Model Training, Data Assimilation, and Forecast Experiments with a Hybrid Atmospheric Model that Incorporates Machine Learning
Dylan Elliott, Troy Arcomano, Istvan Szunyogh, Brian R. Hunt
公開日: 2025/9/26
Abstract
The hybrid model combines the physics-based primitive-equations model SPEEDY with a machine learning-based (ML-based) model component, while ERA5 reanalyses provide the presumed true states of the atmosphere. Six-hourly simulated noisy observations are generated for a 30-year ML training period and a one-year testing period. These observations are assimilated with a Local Ensemble Transform Kalman Filter (LETKF), and a 10-day deterministic forecast is also started from each ensemble mean analysis of the testing period. In the first experiment, the physics-based model provides the background ensemble members and the 10-day deterministic forecasts. In the other three experiments, the hybrid model plays the same role as the physics-based model in the first experiment, but it is trained on a different data set in each experiment. These training data sets are analyses obtained by using the physics-based model (second experiment), the hybrid model of the previous experiment (third experiment), and for comparison, ERA5 reanalyses (fourth experiment).

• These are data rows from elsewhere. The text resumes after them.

Calculated properties

Formula, Symmetry, System, Functional, Remark, Result, observed
Ti₂CrN₃, I4/mmm, "-2.25% biaxial strain in the (001) plane, other dimensions held", LAK, -, electronic DOS in a window of about ±0.2 eV centered on the Fermi energy 0.412 states/eV per atom; spin polarization around the Fermi energy -2.38 %; largest atomic spin magnetic moment 2.522 μB; energy difference ΔE with respect to the unstrained lattice 20.65 meV atom⁻¹; ⟨σ∥⟩ (tension positive) -17.40 GPa, -
VSn₂, P6₄22, -, vdW-DF-cx, -, electronic DOS in a window of about ±0.2 eV centered on the Fermi energy 0.733 states/eV per atom; spin polarization around the Fermi energy 28.62 %; largest atomic spin magnetic moment 0.478 μB, -
ordered Zr₀.₅Ti₀.₅SeTe, P-3m1, -, LDA, -, electronic DOS in a window of about ±0.2 eV centered on the Fermi energy 0.514 states/eV per atom, -
V2Mn3CoPb2, R3m, -, r²SCAN+rVV10, "doubtful: the average over energy may be far from the value at the Fermi level itself, and can even change the other way", electronic DOS in a window of about ±0.2 eV centered on the Fermi energy 0.506 states/eV per atom, -
TiNb₂NiCu₆, P4mm, -, PBEsol, -, electronic DOS in a window of about ±0.2 eV centered on the Fermi energy 0.812 states/eV per atom, -
Ta₂MoS₄Se₂, P-6m2, "+3% biaxial strain in the (0001) plane, other dimensions held", TM, -, electronic DOS in a window of about ±0.2 eV centered on the Fermi energy 0.609 states/eV per atom, -
VW2Se4Te2, P3m1, on the lattice of TaW2Se4Te2, r²SCAN+rVV10, -, electronic DOS in a window of about ±0.2 eV centered on the Fermi energy 0.082 states/eV per atom; spin polarization around the Fermi energy -85.19 %; largest atomic spin magnetic moment 1.100 μB, -
MnP-type molybdenum monoarsenide, Pnma, +1.5% uniaxial strain along [010], r2SCAN, -, "electronic DOS in a window of about ±0.2 eV centered on the Fermi energy 0.539 states/eV per atom; energy difference ΔE with respect to the unstrained lattice 2.047 meV atom⁻¹; σ (uniaxial, tension positive) 2.559 GPa", -
RhNiAgIn₃, Amm2, -2% biaxial strain in the (001) plane, BEEF-vdW, -, electronic DOS in a window of about ±0.2 eV centered on the Fermi energy 0.456 states/eV per atom; ⟨σ∥⟩ (tension positive) -3.379 GPa, -
CaIn₂Sb, P4/mmm, -, HISS, -, electronic DOS in a window of about ±0.2 eV centered on the Fermi energy 0.379 states/eV per atom, -
Ta₃Si₄Ge₂, C2, on the lattice of V3Si4Ge2, r2SCAN, -, electronic DOS in a window of about ±0.2 eV centered on the Fermi energy 0.323 states/eV per atom, -
Sc₂ZnCoGa₄, Amm2, -, r2SCAN, -, electronic DOS in a window of about ±0.2 eV centered on the Fermi energy 0.364 states/eV per atom, -
Ni6NAsBi2, Fm-3m, -, r2SCAN, -, electronic DOS in a window of about ±0.2 eV centered on the Fermi energy 0.422 states/eV per atom, -
CuNi5Sb2, I4/mmm, -, PBEsol, -, electronic DOS in a window of about ±0.2 eV centered on the Fermi energy 0.907 states/eV per atom, -
MAX-phase V₂GaC, -, +2% biaxial strain in the (0001) plane, r²SCAN+D3(BJ)-ATM+SOC, -, electronic DOS in a window of about ±0.2 eV centered on the Fermi energy 0.562 states/eV per atom; energy difference ΔE with respect to the unstrained lattice 9.211 meV atom⁻¹; ⟨σ∥⟩ (tension positive) 6.285 GPa, -
Al5SeS4, Immm, on the lattice of Sc5SeS4, LDA, -, electronic DOS in a window of about ±0.2 eV centered on the Fermi energy 0.433 states/eV per atom, -
TaMoN₂, Pmm2, -, HSE06, -, electronic DOS in a window of about ±0.2 eV centered on the Fermi energy 0.286 states/eV per atom; Fermi velocity averaged over the Fermi surface 5.903 10⁵ m/s, -
ScAuIn₅, P4/mmm, -, HLE17, -, electronic DOS in a window of about ±0.2 eV centered on the Fermi energy 0.486 states/eV per atom, -
ScRu₂Sb₂, I4/mmm, -, r²SCAN+rVV10, -, electronic DOS in a window of about ±0.2 eV centered on the Fermi energy 0.486 states/eV per atom, -
ordered RuRhCuAl₀.₅Ga₀.₅, P4mm, -, HSE06, -, electronic DOS in a window of about ±0.2 eV centered on the Fermi energy 0.874 states/eV per atom, -
HfZrLiCuSn₄, Pmm2, -, optB86b-vdW, -, electronic DOS in a window of about ±0.2 eV centered on the Fermi energy 0.494 states/eV per atom, -
ordered Ti₀.₈Zr₀.₂Fe, P4/mmm, at 6 GPa, r²SCAN+rVV10, -, electronic DOS in a window of about ±0.2 eV centered on the Fermi energy 0.236 states/eV per atom, -
Ti₃Cu₄, I4/mmm, -, BEEF-vdW, -, electronic DOS in a window of about ±0.2 eV centered on the Fermi energy 0.508 states/eV per atom; spin polarization around the Fermi energy -3.07 %; largest atomic spin magnetic moment 0.341 μB, "ordered moment = 0.17 μB (single crystal, for Ti, 5 K, single-crystal neutron diffraction)"
VCrMnGe, F-43m, "-3.6% uniaxial strain along [110], other dimensions held", WC, -, electronic DOS in a window of about ±0.2 eV centered on the Fermi energy 0.901 states/eV per atom; Fermi velocity averaged over the Fermi surface 2.070 10⁵ m/s; element-resolved orbital moment for the most magnetic element 0.012 μB, -
Ca2Zr2N5, P4/mmm, on the lattice of Ba2Zr2N5, SG4, -, electronic DOS in a window of about ±0.2 eV centered on the Fermi energy 0.593 states/eV per atom, -
FeTe₃, P2₁/m, -, r²SCAN+rVV10, -, electronic DOS in a window of about ±0.2 eV centered on the Fermi energy 0.570 states/eV per atom, -
ordered In₀.₅Al₀.₅BP₂, P3m1, -3% biaxial strain in the (0001) plane, HSE06, -, electronic DOS in a window of about ±0.2 eV centered on the Fermi energy 0.093 states/eV per atom, -
U₂PdC₂, I4/mmm, -, HSE06, -, electronic DOS in a window of about ±0.2 eV centered on the Fermi energy 0.302 states/eV per atom; spin polarization around the Fermi energy 73.03 %; largest atomic spin magnetic moment 1.597 μB, -
RuPd₅, C2/m, "+1.6% uniaxial strain along [100], other dimensions held", PBEsol, -, "electronic DOS in a window of about ±0.2 eV centered on the Fermi energy 1.641 states/eV per atom; energy difference ΔE with respect to the unstrained lattice 3.909 meV atom⁻¹; σ (uniaxial, tension positive) 5.347 GPa", -
FeCo5Li2, I4/mmm, -2.4% uniaxial strain along [100], LDA, -, electronic DOS in a window of about ±0.2 eV centered on the Fermi energy 1.115 states/eV per atom; spin polarization around the Fermi energy -54.78 %; largest atomic spin magnetic moment 2.354 μB, -
RhPdNi₂Ge₂, P4mm, -, vdW-DF-cx, -, electronic DOS in a window of about ±0.2 eV centered on the Fermi energy 0.398 states/eV per atom, -
VTa₈, I4/mmm, -, PBEsol, -, electronic DOS in a window of about ±0.2 eV centered on the Fermi energy 1.376 states/eV per atom, -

The results of the experiments show that hybridizing the model can substantially improve the accuracy of the analyses and forecasts. When the model is trained on ERA5 reanalyses, the biases of the analyses are negligible and the magnitude of the flow-dependent part of the analysis errors is greatly reduced. While the gains in analysis accuracy are distinctly more modest in the other two hybrid model experiments, the gains in forecast accuracy tend to be larger in those experiments after 1-3 forecast days. However, these extra gains of forecast accuracy are achieved, in part, by a modest gradual reduction of the spatial variability of the forecasts.